# Thread: multivaribles 3??? caculus

1. ## multivaribles 3??? caculus

let f(x,y,z)=2x^2y^2z + 4xy^3z^2 find fxyz(2,1,1)

do i have to find partial dervtive of fx and fy and fz and sub the value in?

2. Originally Posted by zangestu888
let f(x,y,z)=2x^2y^2z + 4xy^3z^2 find fxyz(2,1,1)

do i have to find partial dervtive of fx and fy and fz and sub the value in?
Is this what you're trying to find?

$f_{xyz}(2, 1, 1)$?

3. I don't think so. You would have to find $f_x$ then partial derivate it with respect to $y$. Once you get this function, partial derivate with respect to $z$.
Then evaluate this function in $(2,1,1)$.
This method however doesn't work for all functions. For example the function $f(x,y)=xy \frac{x^2-y^2}{x^2+y^2}$.

4. In other words, you're finding

$\frac{\partial}{\partial z}\left(\frac{\partial}{\partial y}\left(\frac{\partial}{\partial x}\left(f(x, y, z)\right)\right)\right)$

and then evaluating it at $x = 2, y = 1, z = 1$.

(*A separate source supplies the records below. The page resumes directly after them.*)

When ZnCd2Hg3Te6 (P3m1) is calculated with PBEsol, the lowest zone-centre optic mode frequency (negative when imaginary) is 16.14 cm⁻¹, the lattice thermal conductivity at 300 K, averaged over x, y and z is 1.551 W m⁻¹ K⁻¹ and the mean phonon thermal conductivity κph at 300 K, excluding phonon-isotope scattering is 1.559 W m⁻¹ K⁻¹.
When orthorhombic SrAlGaPo4 (#23) is calculated with HISS, the bulk modulus K is 25 GPa.
We ran PBEsol on monoclinic Y5N (yttrium nitride) (#12) and found that its lattice constant a is 6.018 Å, its lattice constant b is 3.474 Å, its unit cell dimension c is 14.81 Å, its volumetric mass density is 4.963 g/cm^3, its mean distance to the closest neighbouring atom is 2.939 Å and its avg. distance from N to its 6 NNs is 2.403 Å.
We ran r2SCAN on Cu2O (Pn-3m) (+3% biaxial strain in the (110) plane) and found that its energy relative to the unstrained structure is 3.235 meV per atom and its average of the two in-plane principal stresses (tension taken as positive) is 1.520 GPa.
We ran r2SCAN+D3(BJ) on monoclinic InAlCl6 (indium aluminum chloride) (#5) (+0.5% biaxial strain in the (001) plane) and found that its energy relative to the unstrained structure is 0.299 meV per atom and its average of the two in-plane principal stresses (tension taken as positive) is 0.387 GPa.
When Pb2Ge7Si3 (P3m1) is calculated with PET-OMat-S (machine-learned potential), the elastic constant C44 is 25.23 GPa, the Poisson's ratio (Voigt–Reuss–Hill average) is 0.261, the longitudinal sound speed in the polycrystalline material is 4.064 km s⁻¹, the transverse wave speed cT in a polycrystalline solid is 2.311 km s⁻¹ and the Debye temperature derived from elastic moduli is 258.8 K.
We ran vdW-DF3-opt1 on monoclinic CsBeAs (cesium beryllium arsenide) (#12) and found that its computed E_gap is 1.49 eV.
We ran PBEsol on monoclinic Ca2SnGeSe4 (#10) (-2.25% biaxial strain in the (001) plane) and found that its lowest zone-centre optic mode frequency (negative when imaginary) is 48.97 cm⁻¹.
When trigonal PbCr2O6 (lead chromium oxide) (#162) is calculated with HSE06, the largest atomic spin magnetic moment is 1.098 Bohr magnetons.
When NbTi2InB (P4/mmm) is calculated with r2SCAN+SOC, the average DOS within approximately ±0.2 eV of the Fermi level is 0.692 states/eV per atom.
When tetragonal InGa2Al2As5 (indium gallium aluminum arsenide) (#119) is calculated with HSE06 (remark: without LO-TO splitting), the top zone-centre optical mode is 385 cm⁻¹.
When cubic GaB3N4 (#215) is calculated with B3LYP, the longitudinal sound speed in the polycrystalline material is 11.87 km s⁻¹, the transverse wave speed cT in a polycrystalline solid is 7.367 km s⁻¹ and the Debye temperature derived from elastic moduli is 1250 K.
When Ta2Co (I4/mcm) (+2% biaxial strain in the (110) plane) is calculated with HSE06, the lowest zone-centre optic mode frequency (negative when imaginary) is 79.18 cm⁻¹.
When orthorhombic Fe-Sn-Pb compound Fe6SnPb5 (#44) is calculated with PBEsol, the E_form is 0.28 eV atom⁻¹.
We ran r2SCAN on TaNbCu3Ti3 (P4mm) and found that its average volume per atom is 15.2 Å^3/atom.
We ran HISS on monoclinic Fe-Pt-Mn-Ni compound Fe3Pt6MnNi2 (#12) (remark: not the ground state; doubtful: it relaxed to a cell whose proportions differ from the given one's by over 8%) and found that its average DOS within approximately ±0.4 eV of the Fermi level is 0.243 states/eV per atom, its spin polarisation in the vicinity of the Fermi level is -22.22 %, its largest atomic spin magnetic moment is 4.424 Bohr magnetons and its mixing energy relative to FePt2Ni and FePt2Mn in the Cmmm structure is -13.19 meV per atom.
When stannite-type CZGeS is calculated with r2SCAN+SOC (remark: doubtful: it includes the strain energy of another functional's geometry), the E_form is -0.58 eV atom⁻¹.
We ran MACE-MPA-0 (machine-learned potential) on cubic Hf-Mo-Fe compound Hf2MoFe (#225) and found that its bulk modulus K is 173 GPa.
When Au2GaSb (R3m) is calculated with r2SCAN, the basal-plane ρe-ph at 300 K is 16.36 uOhm cm, the phonon-limited electrical resistivity ρc at 300 K is 19.65 uOhm cm, the EPC constant λ is 0.734 and the electronic mean free path at T = 300 K is 6.790 nm.
When monoclinic Rb2CsKAg4S4 (#12) (-1% biaxial strain in the (100) plane) is calculated with r2SCAN, the lowest zone-centre optic mode frequency (negative when imaginary) is 45.82 cm⁻¹.
We ran r2SCAN on tetragonal ScSnTe (scandium tin telluride) (#129) (at 1 GPa) and found that its computed E_gap is 0.00 eV.
We ran rev-vdW-DF2 on hexagonal Pt-Ir-Cu compound PtIr2Cu3 (#187) (+2.25% biaxial strain in the (0001) plane) (remark: doubtful) and found that its energy relative to the unstrained structure is 18.51 meV per atom.
When monoclinic Ba2CuAgO3 (barium copper silver oxide) (#8) is calculated with r2SCAN+D4, the mean clamped-ion dielectric constant is 4.242 and the static refractive index n(0) averaged over directions is 2.060.
When trigonal Ni-Cu-Mg compound NiCu3Mg2 (#164) is calculated with HSE06, the E_form is 0.18 eV atom⁻¹.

5. Yeah the book says find
$
f_{xyz}(2, 1, 1)
$

does that mean i find fx then fxy then fxyz then find it at the point

6. Originally Posted by zangestu888
Yeah the book says find
$
f_{xyz}(2, 1, 1)
$

does that mean i find fx then fxy then fxyz then find it at the point
It certainly does.